Java
Java is a programming language developed by Oracle, which provides Java runtime and software development kit for many computer platforms.
Linux CentOS comes with Java which we recommend to try at first. CentOS 6 comes with
Java 1.7, CentOS 7 with Java 1.8. Additionally, a possibly more recent Java development
kit (JDK) from Oracle is installed as a jdk
module. To see what versions are available, issue module spider jdk.
While users can install and use Java GUI based development tools such as NetBeans or Eclipse, to compile and run Java programs on our clusters, for simplicity, we recommend developing Java codes locally on user's laptop or desktop, and using the command line tools on CHPC systems. The command line tools are necessary for batch job submission.
The basic steps of deploying a Java program consist of compilation of the .java source code into a .class bytecode, followed by a launch in the Java virtual machine, as described at this Oracle page. Alternatively, a whole Java code may be supplied in a Java archive (jar) file.
Java source code compilation
To compile Java source, use the javac command. There are a number of options this command takes, several of which are especially
useful. In particular -cp
option lets defines a search path for additional Java libraries that the code may
use (often compressed in Java archive - jar file), and -d
option lets us specify the directory where to put the generated class files. For
example:
javac -cp /some_path_to_Java_library/lib/otherlib.jar -d bin src/MyJavaCode.java
will build a bin/MyJavaCode.class
file from a located in src directory, and also include otherlib.jar.
Java code execution
Once the Java code is compiled into the class file(s), it is executed with the java command. Similarly to javac
, the-cp
flag defines the search path for class files and libraries. Sometimes libraries from
other languages, such as C/C++ or Fortran, are called by Java programs, search path
for those is defined by the -Djava.library.path
flag. For example:
java -cp /some_path_to_Java_library/lib/otherlib.jar:bin -Djava.library.path=/path_to_dynamic_libraries/x86-64_linux MyJavaCode
Running Java in a batch script
Running Java in a batch script can be as simple as calling the java command above. However, note that Java internally supports only thread based parallelization, therefore it is not efficient to run on more than one node (unless one uses distributed-parallel approaches such as JPPF).

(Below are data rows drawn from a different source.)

Calculated properties

Q: What does r2SCAN give for O solute diffusion along the fcc-Rh Σ7 (321)/[-111] symmetric tilt GB (remark: this method missed its lab check)?
A: The migration barrier of the interstitial O (along [-111]) is 0.53 eV and the migration barrier of the interstitial O (along [1-45]) is 0.89 eV.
Computed values

* phosphorus substituted for aluminum at the coincidence interface of RhAl(110) and oxygen-terminated alpha-quartz SiO2(0001), one impurity atom per 1.25 nm², near-coincidence match of 10:6 surface cells, in-plane rotation 0°, misfit accommodated by straining SiO2 0.9% and -1.1%: r²SCAN (remark: not checked against measurements; an idealized interface, with no sites tried inside the SiO2; the partner has distorted; the conductor would break within itself first; the fracture surfaces are metastable; the bare oxygen-rich face may have a lower form) surface segregation energy of a substitutional solute from bulk RhAl onto the RhAl fracture surface (< 0 when bound) -3.69 eV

First-principles data

KSmS₂ (#166) by HSE06 hybrid DFT => maximum local spin moment 5.156 μ_B
Na₂CuF₄ (#14) by PBEsol+U => maximum local spin moment 0.787 μ_B
CaMn₃SiGe₃O₁₂ (#148) by MS1 (remark: not the ground state) => maximum local spin moment 4.575 μ_B
Rh2Pd7 (Fmmm) by DFT-LDA (remark: doubtful: the smearing may have much effect on the result) => maximum local spin moment 0.000 μ_B
MnAgF6 (R-3), on the lattice of ReAgF6 by HSE06 hybrid DFT => maximum local spin moment 2.928 μ_B
Hf₃NbCu₄ (#123) by r2SCAN meta-GGA (remark: doubtful) => maximum local spin moment 0.444 μ_B
BaEuCu₂Se₂F₂ (#99), -2% biaxial strain parallel to (001) by r2SCAN meta-GGA => maximum local spin moment 6.561 μ_B
cupric bromide (#205) by r2SCAN meta-GGA (remark: doubtful) => maximum local spin moment 0.445 μ_B [experimental value: CuBr2 (C2/m): ordered moment 0.39 μB (for Cu, at 1.8 K, by neutron diffraction, on a powder)]
RaCrS₂ (#129) by HISS => maximum local spin moment 3.488 μ_B
Ca₂Co₂CuO₅ (#38), -1% biaxial strain parallel to (001) by DFT (PBEsol) => maximum local spin moment 1.441 μ_B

As all our cluster nodes contain multiple CPU cores, it is important to assess the
parallelization of the Java code to run. There is a number of ways Java can control
and limit thread creation. If you have not written the Java code, the easiest would
be to run the code for a short period of time on the cluster interactive node and
monitor its thread parallelism level with the top
command. The %CPU column shows show much CPU is used by the java process - for multi-threaded
programs we want to see that number to be larger than 100% (100% = one fully used
CPU core), and approaching the core count on the node*100 (e.g. on a 16 core node,
getting up to 1600).
If the Java code uses thread pools, we can also try to limit the number of threads
using the -Dthread.pool.size
runtime option, and assess the parallel scaling by changing the pool size.
Once we have verified that the Java code runs reasonably in parallel, we can launch it in a SLURM script, e.g.
#!/bin/tcsh
#SBATCH --time=1:00:00 # walltime, abbreviated by -t
#SBATCH --nodes=1 # number of cluster nodes, abbreviated by -N
#SBATCH -o slurm-%j.out-%N # name of the stdout, using the job number (%j) and the first node (%N)

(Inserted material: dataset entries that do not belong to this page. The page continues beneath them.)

A: The average static permittivity ⟨εs⟩ is 79.9, the static dielectric constant perpendicular to the film is 46.5, the static dielectric tensor component εaa is 51.9, the static dielectric tensor component εbb is 162 and the static εr along c is 26.0.

Q: What does GGA-PBEsol give for (Y, Ta) co-doped monoclinic Hf0.5Zr0.5O2 (P21/c) with 3.12% Y and 3.12% Ta on the cation sites (fully relaxed Hf15Zr15YTaO64 supercell, one special quasi-random structure)?
A: The average low-frequency dielectric constant at constant strain is 19.6, the smallest principal component of the clamped static dielectric tensor is 16.0, the intermediate principal component of the static permittivity tensor (clamped) is 20.4 and the largest principal low-frequency dielectric constant, clamped (fixed strain) is 22.5.

Q: What does r²SCAN+rVV10 give for Nb,N-codoped monoclinic ZrO2 (P21/c) with Nb on 3.12% of cation sites and N on 1.56% of anion sites (fully relaxed Zr31NbO63N supercell, one special quasi-random structure)?
A: The average low-frequency dielectric constant at constant strain is 20.3, the smallest principal component of the clamped static dielectric tensor is 16.3, the intermediate principal component of the static permittivity tensor (clamped) is 21.6 and the largest principal low-frequency dielectric constant, clamped (fixed strain) is 23.1.

Q: What does r²SCAN+rVV10 with PBEsol's Born charges and ε∞ give for the perovskite polymorph of LaAlO3 (pseudomorphic (001) layer, in-plane strain εxx = εyy = 0%, C2/c, pseudocubic axes b ≥ a, one domain, constant-strain conditions at 0 K) (remark: not checked against measurements; its symmetry isn't settled)?
A: The average static permittivity ⟨εs⟩ is 26.3, the static dielectric constant perpendicular to the film is 26.3, the static dielectric tensor component εaa is 26.3, the static dielectric tensor component εbb is 26.3 and the static εr along c is 26.3.

Task: estimate the r²SCAN+rVV10 with PBEsol's Born charges and ε∞ result for an anatase TiO2 supercell of 8 formula units containing 1 substitutional Zn (Ti site) and 1 interstitial Zn (most stable configuration found, cell and ions fully relaxed, P1 symmetry, ideal anatase axes (a ≤ b), single-domain response at fixed strain, T = 0 K) (remark: this method missed its lab check; the cell is polar, so this may be a frozen ferroelectric's response).
Answer: average static permittivity ⟨εs⟩ 42.3, static dielectric tensor component εaa 45.9, static dielectric tensor component εbb 48.1 and static εr along c 32.9

Q: What does r²SCAN give for tetragonal P42/nmc ZrO2 with Al substituting 6.25% of the cation sites and charge-compensating vacancies on 1.56% of the O sites (Zr30Al2O63 SQS supercell, one configuration, matched to the polar phase's (001) plane at -1% biaxial strain, own lowest-energy orientation) (remark: the same calculation in r2SCAN+rVV10 missed its lab check)?
A: The average low-frequency dielectric constant at constant strain is 41.6, the zero-frequency out-of-plane permittivity, strain-clamped, with in-plane fourfold axis is 54.2, the smallest principal component of the clamped static dielectric tensor is 18.9, the intermediate principal component of the static permittivity tensor (clamped) is 51.1 and the largest principal low-frequency dielectric constant, clamped (fixed strain) is 54.8.

Task: estimate the HSE result for polar orthorhombic (Pca21) HfO2 with N on 3.12% of the anion sites and F on 3.12% of the anion sites (variable-cell relaxation to zero stress, Hf32O60N2F2 supercell).
Answer: average low-frequency dielectric constant at constant strain 20.6, static dielectric tensor component ε11 at fixed strain, with 1 along the long axis a 18.4, ε22^S (static) 21.5 and εc at fixed strain (static, polar axis) 21.8

Task: estimate the r²SCAN result for polar orthorhombic (Pca21) HfO2 ((011) film at +1% biaxial strain) (remark: not checked against measurements).
Answer: average low-frequency dielectric constant at constant strain 22.6, film k value (static, out-of-plane, fixed strain) 23.4, average ion-clamped dielectric constant ε∞ 4.70, static dielectric tensor component ε11 at fixed strain, with 1 along the long axis a 19.9, ε22^S (static) 24.6 and εc at fixed strain (static, polar axis) 23.4

Task: estimate the GGA-PBEsol result for La-doped anatase TiO2 with 2 La substituting for Ti and 1 oxygen vacancy per 12 formula units (most stable configuration found, cell and ions fully relaxed, P1 symmetry, ideal anatase axes (a ≤ b), single-domain response at fixed strain, T = 0 K) (remark: the same calculation in r2SCAN+rVV10 missed its lab check; the anatase cell is partly reconstructed).
Answer: average static permittivity ⟨εs⟩ 28.7, static dielectric tensor component εaa 35.3, static dielectric tensor component εbb 28.0 and static εr along c 22.9

Q: What does r²SCAN+rVV10 give for tetragonal (P42/nmc) HfO2 with uncompensated O vacancies on 1.56% of the O sites (variable-cell relaxation to zero stress, Hf32O63 supercell) (remark: this method missed its lab check; functionals disagree widely)?
A: The average low-frequency dielectric constant at constant strain is 76.3, the smallest principal component of the clamped static dielectric tensor is 17.0, the intermediate principal component of the static permittivity tensor (clamped) is 103.3 and the largest principal low-frequency dielectric constant, clamped (fixed strain) is 108.5.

#SBATCH -e slurm-%j.err-%N # name of the stderr, using job and first node values
#SBATCH --ntasks=1 # number of SLURM tasks, abbreviated by -n
# additional information for allocated clusters
#SBATCH --account=owner-guest
#SBATCH --partition=ember-guest
cd directory_with_Java_code
ml jdk/1.8.0_112
java -cp /some_path_to_Java_library/lib/otherlib.jar:bin -Djava.library.path=/path_to_dynamic_libraries/x86-64_linux MyJavaCode
Note that in this example we are requesting one task on one node, but, without node sharing, so, the whole node will be allocated to this job. Java program then internally utilizes all the node CPU cores.